Vandeveld quit because he was alarmed at what he says were gross due process violations in the Jawad case. From his letter:

My ethical qualms about continuing to serve as a prosecutor relate primarily to the procedures for affording defense counsel discovery. I am highly concerned, to the point that I believe I can no longer serve as a prosecutor at the Commissions, about the slipshod, uncertain "procedure" for affording defense counsel discovery. One would have thought that after six years since the Commissions had their fitful start, that a functioning law office would have been set up and procedures and policies not only put into effect, but refined.

Instead, what I found, and what I still find, is that discovery in even the simplest of cases is incomplete or unreliable. To take the Jawad case as only one example—a case where no intelligence agency had any significant involvement—I discovered just yesterday that something as basic as agents' interrogation notes had been entered into a database, to which I do not have personal access, on or about 11 August 2008. These and other examples too legion to list, are not only appalling, they deprive the accused of basic due process and subject the well-intentioned prosecutor to claims of ethical misconduct…

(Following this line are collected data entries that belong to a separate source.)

# Predictions of a model fitted to DFT for real and hypothetical materials

Calculations on rhombohedral As2 Cs2 Hg1 K2 (R-3m, rhombohedral) with ML-r2SCAN+rVV10 yield an effective mass of holes of 1.77 m0.

With ML-r²SCAN, we obtain for Ni2Al2SiTe2 (P21/m) a ΔHf of -0.43 eV per atom.

Calculations on an Y(0001) coating on Zr-ended ZrB2(0001) with ML-r2SCAN+rVV10 (remark: this method failed a lab check) yield an ideal work of separation (W_sep) of 2.97 J m⁻².

Calculations on vacancy-mediated Mg self-diffusion in monoclinic Mg7 Mn1 O10 V2 (C2/m, monoclinic) (ion charge: 2, path: the easiest) with ML-r2SCAN+U on a learned potential's paths yield an activation energy for migration of 1.77 eV.

Calculations on amorphous aluminum indium oxide (Al0.52In0.48O1.5) with ML-r²SCAN (remark: a learned potential made the glass) yield a static k value of 12.1.

Calculations on a-Ge–As–Te–Se (38 at.% Ge, 14 at.% As, 22 at.% Te and 26 at.% Se) with ML-r2SCAN+rVV10 (remark: a learned potential made the glass) yield a volumetric mass density of 4.96 g cm⁻³.

Calculations on orthorhombic Bi1 La5 Pt2 Si3 (Pnma, orthorhombic) with ML-r²SCAN yield an electron-phonon resistivity at 300 K of 163 micro-ohm cm.

Calculations on the (0001) surface plane of rhombohedral Hf3 Ru5 Ti1 Y1 (R3m, rhombohedral) with ML-r²SCAN yield an electron work function of 2.82 eV.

Vandeveld goes on to say that past prosecutors in Gitmo cases who have expressed similar concerns about due process experienced retaliation from higher-ups at the Pentagon.  He says he was put in a position where sharing possibly exculpatory evidence—which prosecutors are required to do in the U.S. criminal justice system—would have subjected him to career-damaging accusations that he was being overly cooperative with Guantanamo defense attorneys.  The L.A. Times reports that the officer overseeing the tribunals at the time of Vandeveld's resignation suggested he get a psychiatric evaluation.

In addition to the six prosecutors, Col. Stephen Abraham—tapped by the Bush administration to run the Guantanamo hearings—also resigned last summer, citing what he said was a deeply flawed system designed more to give the veneer of justice to predetermined convictions than to administer a fair hearing of the evidence.